What does the text below on methods in sport psychology say on these points?
(a) Which two kinds of techniques can be used to attack problems such as anxiety and stress?
(b) How many weeks did Marianne Miserandino's study last?
(c) Which two people did the study that looks at applying cognitive techniques to free throw shooting?

Document section:
^^^^^^^^^^^^^^^^
What Methods are Used?
The problem that an athlete is facing will dictate what type of approach a sport psychologist takes. Issues such as motivation, self-efficacy, and depression are common in the athletic arena. (Miserandino, 1998, p. 287) Athletes can also suffer greatly from anxiety and stress. (Holm, Beckwith, Ehde, Tinius, 1995, p. 463) Any of these conditions can be detrimental to ones competitive ability. Techniques such as mental imagery training and relaxation techniques can be used to attack problems in these areas. (McKenzie, Howe, 1997, p. 196) Marianne Miserandino’s research was focused on failure, and why athletes believe that they don’t accomplish their goals. She learned that starting at young age, athletes are told that failure comes from their lack of ability. This is called learned helplessness. (Miserandino, 1998, p. 287) In her study she approached this problem by splitting her subject into two groups. One group received feedback about their shooting techniques and were told that lack of effort was the reason for missed shots, not lack of ability. The other group received only feedback on their techniques. After her 4-week study was done, the group that received the positive reinforcement showed more mastery of the skills and greater improvement than their counterparts. (Miserandino, 1998 p. 286)
Another study also used basketball free throws as the basis for its study. Craig Wrisberg and Mark Anshel did this study. It looks at the effectiveness of applying cognitive techniques to improve performance of shooting free throws. (Wrisberg, Anshel, 1989, p. 95) Participants in the study were asked to shoot a number of free throws to provide a baseline for the study. Over the next three days, the athletes were giving instruction in between shooting sessions. They were introduced to mental imagery as a way to help with their shooting. The results showed a significant improvement in shot percentages of the players. (Wrisberg, Anshel, 1989, p. 99)
^^^^^^^^^^^^^^^^
Collected material:
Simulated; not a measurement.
{"material": "Fm-3m Ag(110) on Pm-3n Mo₃Si(110)", "family": "joints between two conductors", "design": {"substrate": "Mo3Si", "film": "Ag", "fit": 1}, "method": "One abrupt interface between two stoichiometric slabs in vacuum, at 0 K, with the film strained to the substrate. Indices are on the axes of each space group's standard setting. Each crystal was relaxed beforehand in r²SCAN+rVV10 in VASP. The learned potential PET-MAD ranked its faces and endings, and with D3 chose the arrangement, and but for magnetic metals and some other magnets set the film's thinning and inner displacements and each slab's far face, which DFT holds as they are. r²SCAN+rVV10 in our DFT code (PAW, 480 eV, dipole correction) relaxed up to 6 Å on each side of the interface, and the same atoms of each slab alone, for up to three pairs of endings. The values are those of the pair with the highest work of separation less the cost of its two cuts, which is the potential's less what the bare slabs gain in DFT.", "check_against_measurements": {"summary": "The works were compared with published values for 30 pairs. The 6 pairs of solid elements, whose values rest on estimated surface energies, were 0.27 J/m² off (root mean square), but the 24 of a metal on a carbide, nitride or boride, mostly measured as liquid drops and then raised by 28% (the median by which the solid metals' calculated surface energies exceed their liquids' measured surface tensions), were 1.3 J/m² too high on average, and their differences hardly beat predicting none (1.15 against 1.26 J/m²). The work functions of 41 faces, nearly all of elements, were 0.31 eV off, and 0.11 eV too low on average. Works between other compounds, and the distance, are unchecked. About a fifth of the library was added after this comparison: most of its magnets, ordered alloys and semimetals, every crystal of over 24 atoms, and those with Pr, Nd or a noble gas.", "properties": {"work of separation": {"bar": "missed, with an error in a change of 1.18 J/m², against a bar of 0.45 and 1.44 for predicting no change", "least_change_taken_as_resolved": "1.45 J/m²"}, "contact potential": {"bar": "missed, with an error in a change of 0.41 eV, against a bar of 0.30 and 0.82 for predicting no change", "least_change_taken_as_resolved": "0.45 eV"}}}, "warnings": ["Nothing tests how far the two crystals would react in time, or whether this interface could be grown. Other faces, endings or oxygen contents can give very different values."], "substrate": {"formula": "Mo3Si", "space_group": "Pm-3n", "lattice_lengths_A": [4.884, 4.884, 4.884], "face": "(110)", "cells_in_the_ending": 1, "outer_planes_before_relaxing": "Mo₂, Mo₂ at 0.9 Å, Mo₂ at 1.7 Å, Si₂ at 2.6 Å", "on_the_relaxed_bare_face": "each element's outermost atom lies at a depth of 0.0 Å for Mo and 2.5 Å for Si", "bare_work_function_eV": 3.89}, "film": {"formula": "Ag", "space_group": "Fm-3m", "lattice_lengths_A": [4.083, 4.083, 4.083], "face": "(110)", "cells_in_the_ending": 1, "outer_planes_before_relaxing": "Ag, Ag at 1.4 Å, Ag at 2.9 Å", "note": "The lattice lengths are the unstrained crystal's, and the bare levels the strained film's.", "bare_work_function_eV": 4.28}, "fit": "3 cells of Ag(110) on 1 of Mo₃Si(110), with [1-1-2] along [001], in 33.7 Å² and 56 atoms; the film is strained by −2.3% and −2.3% in the plane and +2.7% along its normal", "values": {"work_of_separation_J_per_m2": 3.34, "shortest_distance_across_A": 2.71, "contact_potential_eV": 0.39}, "standard_errors": {}, "definitions": {"work_of_separation_J_per_m2": "The energy to part the interface into two relaxed slabs, with the film still strained.", "shortest_distance_across_A": "The shortest distance between an atom of the substrate and one of the film.", "contact_potential_eV": "The film's work function less the substrate's, on the bare faces that join."}, "search": ["the learned potential PET-MAD, with D3's dispersion, relaxed 30 placings of 3 pairs of endings, and has a work of separation of 3.58 J/m² for this one", "Mo₃Si ends, before relaxing and in one cell of its face, in Mo₂, Mo₂ at 0.9 Å, Mo₂ at 1.7 Å, Si₂ at 2.6 Å"], "other_endings": ["in the same DFT with Mo₃Si ending in Si, Mo₂ at 0.9 Å, Mo₂ at 1.7 Å, Mo₂ at 2.6 Å (the cut goes through a plane of Si₂, and leaves it partly filled, with Si), which ranks 0.88 J/m² behind: contact potential −0.35 eV and work of separation 2.43 J/m², with a bare work function of 4.62 eV for Mo₃Si and Ag–Si nearest across (its joined cell's furthest atom, of Ag, moved 0.97 Å)", "in the same DFT with Mo₃Si ending in Si₂, Mo₂ at 0.9 Å, Mo₂ at 1.7 Å, Mo₂ at 2.6 Å, which ranks 1.20 J/m² behind: contact potential −0.39 eV and work of separation 2.14 J/m², with a bare work function of 4.67 eV for Mo₃Si and Ag–Si nearest across (its joined cell's furthest atom, of Ag, moved 0.22 Å)"], "bonding": "shortest distance across 2.71 Å (Ag–Mo, the film's atom first); contacts within 1.17 times their covalent radii and 0.7 Å of both atoms' shortest: Ag–Mo 44.5 per nm² at 2.71–3.30 Å", "structure": {"cell_A": [[4.884, 0.0, 0.0], [0.0, 6.908, 0.0], [0.0, 0.0, 38.4]], "symbols": "Si Si Mo Mo Mo Mo Mo Mo Si Si Mo Mo Mo Mo Mo Mo Si Si Mo Mo Mo Mo Mo Mo Si Si Mo Mo Mo Mo Mo Mo Ag Ag Ag Ag Ag Ag Ag Ag Ag Ag Ag Ag Ag Ag Ag Ag Ag Ag Ag Ag Ag Ag Ag Ag", "substrate_atoms": 32, "positions_from_the_learned_potential_A": [[0.01, 6.84, 7.03], [2.45, 3.53, 7.03], [2.45, 6.15, 7.61], [0.0, 4.21, 7.61], [1.22, 1.73, 8.55], [3.67, 1.73, 8.55], [2.44, 4.4, 9.41], [0.0, 5.96, 9.4], [0.0, 3.45, 10.23], [2.44, 0.01, 10.23], [2.44, 2.59, 11.09], [0.0, 0.87, 11.09], [1.22, 5.18, 11.96], [3.66, 5.18, 11.96], [2.44, 0.86, 12.82], [0.0, 2.59, 12.82], [0.0, 0.0, 13.69], [2.44, 3.45, 13.69], [2.44, 6.03, 14.54], [4.88, 4.33, 14.54], [1.22, 1.72, 15.41], [3.66, 1.73, 15.43], [2.43, 4.29, 16.26], [0.01, 6.07, 16.26], [0.02, 3.44, 17.07], [2.42, 0.01, 17.07], [2.42, 2.51, 18.07], [0.02, 0.94, 18.07], [1.22, 5.18, 18.79], [3.66, 5.18, 18.58], [2.68, 0.54, 19.59], [4.66, 2.92, 19.59], [4.48, 2.88, 31.37], [2.04, 2.88, 29.98], [4.48, 2.88, 28.47], [2.04, 2.88, 27.0], [4.49, 2.87, 25.51], [2.05, 2.89, 24.03], [4.53, 2.84, 22.55], [2.11, 2.95, 21.06], [1.22, 5.18, 31.37], [3.67, 5.18, 29.98], [1.23, 5.18, 28.47], [3.67, 5.18, 27.0], [1.23, 5.18, 25.52], [3.67, 5.19, 24.08], [1.23, 5.18, 22.56], [3.67, 5.19, 21.29], [2.85, 0.58, 31.37], [0.41, 0.58, 29.98], [2.85, 0.58, 28.47], [0.41, 0.58, 27.0], [2.85, 0.59, 25.51], [0.4, 0.57, 24.03], [2.81, 0.62, 22.55], [0.35, 0.5, 21.06]], "relaxed_positions_A": [[0.01, 6.84, 7.03], [2.45, 3.53, 7.03], [2.45, 6.15, 7.61], [0.0, 4.21, 7.61], [1.22, 1.73, 8.55], [3.67, 1.73, 8.55], [2.44, 4.4, 9.41], [0.0, 5.96, 9.4], [0.0, 3.45, 10.23], [2.44, 0.01, 10.23], [2.44, 2.59, 11.09], [0.0, 0.87, 11.09], [1.22, 5.18, 11.96], [3.66, 5.18, 11.96], [2.44, 0.86, 12.82], [0.0, 2.59, 12.82], [0.0, 0.0, 13.69], [2.44, 3.45, 13.69], [2.44, 6.03, 14.55], [4.89, 4.33, 14.55], [1.22, 1.73, 15.4], [3.66, 1.73, 15.41], [2.42, 4.27, 16.28], [0.02, 6.09, 16.28], [-0.0, 3.44, 17.09], [2.45, 0.01, 17.09], [2.42, 2.51, 18.11], [0.02, 0.94, 18.11], [1.22, 5.18, 18.77], [3.66, 5.18, 18.63], [2.71, 0.57, 19.65], [4.62, 2.89, 19.65], [4.48, 2.88, 31.46], [2.04, 2.88, 30.07], [4.48, 2.88, 28.55], [2.04, 2.88, 27.08], [4.49, 2.87, 25.58], [2.05, 2.89, 24.12], [4.53, 2.83, 22.59], [2.08, 2.98, 21.06], [1.22, 5.18, 31.46], [3.66, 5.18, 30.07], [1.22, 5.19, 28.55], [3.67, 5.18, 27.08], [1.22, 5.18, 25.62], [3.67, 5.18, 24.16], [1.22, 5.18, 22.66], [3.67, 5.18, 21.34], [2.85, 0.58, 31.46], [0.41, 0.58, 30.07], [2.85, 0.58, 28.55], [0.41, 0.58, 27.08], [2.84, 0.59, 25.58], [0.39, 0.57, 24.12], [2.8, 0.63, 22.59], [0.36, 0.48, 21.07]], "largest_force_eV_per_A": 0.005}, "run_times": ["structure search with the learned potential PET-MAD and D3 (56 atoms): 122 s on 16 vCPUs (AMD EPYC).", "r²SCAN+rVV10 relaxation of a slab in our DFT code, 7 runs (24 to 56 atoms): 26 to 163 s each on 16 vCPUs (AMD EPYC).", "r²SCAN+rVV10 single point of a slab in our DFT code, 7 runs (24 to 56 atoms): 49 to 151 s each on 16 vCPUs (AMD EPYC, Intel Xeon)."]}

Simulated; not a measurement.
{"formula": "MoFe4Ni", "space_group": "F-43m", "property": "magnetic ground state among collinear orders", "method": {"name": "r²SCAN", "program": "dft", "known_error": "On metals of V to Ni other than oxides and halides in our tests, it told rightly whether a magnet has a net moment or is an antiferromagnet in 82 of 96, made strong magnets' net moments 14% too large on average, and gave moments to 13 of 22 that have no magnetic order. Its competing phases and elements may have used any of our builds. Put on one zero, their energies agreed within 0.13 meV per atom in nine of ten, but about one magnetic run in fifty ended in another state."}, "notes": ["The moments are spins alone, and a site's is that within a sphere whose radius is about 0.4 of its atom's shortest bond.", "Moments that are too large can reverse the polarisation's sign, as they do in iron.", "r²SCAN puts the magnetic metals Cr, Fe and Co too low in energy beside many of their compounds, so one that has been made can seem unstable, most of all where that element is among its competing phases.", "In our tests r²SCAN made most magnetic metals' net moments too large, a few by over half. A weak moment can be several times too large, and even a large one may not be real."], "caution": "Some of these results are doubtful; see the notes after them.", "values": {"magnetic_order": "ferrimagnetic", "kind_of_order_is_decided_in_this_method": true, "net_moment_μB_per_formula_unit": 7.83, "magnetisation_T": 1.26, "site_moments_μB": {"Mo": -1.27, "Fe": 2.31, "Ni": 0.48}, "spin_polarisation_at_fermi_level_percent": -34, "list_of_orders": [{"order": "the ground state's order (spins opposed in none of the Fe–Fe pairs at 2.34 Å and all of the Fe–Mo pairs at 2.74 Å)", "energy_meV_per_magnetic_atom": 0}, {"order": "spins opposed in 1/4 of the Fe–Fe pairs at 2.34 Å and 3/4 of the Fe–Mo pairs at 2.74 Å (0.6 μB on Mo)", "energy_meV_per_magnetic_atom": 101}, {"order": "spins opposed in 1/3 of the Fe–Fe pairs at 2.34 Å (no moment on Mo)", "energy_meV_per_magnetic_atom": 146}]}, "structure": {"cell": {"a": 6.616}, "sites": [["Mo", "4a", 0, 0, 0], ["Fe", "16e", 0.625, 0.625, 0.625], ["Ni", "4c", 0.25, 0.25, 0.25]], "relaxed_in": "r²SCAN", "starting_structure": "a calculated one from the Alexandria database"}, "ground_state": {"method": "r²SCAN", "program": "dft", "energy_above_hull_meV_per_atom": 235}, "notes_on_the_results": {"notes": ["By their coarse meshes of k-points, the list's energies can be several meV off.", "The polarisation is averaged over about 0.1 eV, and is negative since it favours the minority spin.", "Spins are parallel out to 2.34 Å, and opposed in all of the Fe–Mo pairs at 2.74 Å.", "This is the lowest state found from 17 collinear starts. The list's distances and energies, per Mo or Fe atom, are from rougher runs with fewer k-points, on the structure relaxed from parallel spins. Some spins of a parallel start turned over by themselves, so there is no relaxed parallel state to compare with. The list leaves out further states, from +181 up."]}}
^^^^^^^^^^^^^^^^
Answer section:
(a) Mental imagery training and relaxation techniques.
(b) Four weeks.
(c) Craig Wrisberg and Mark Anshel.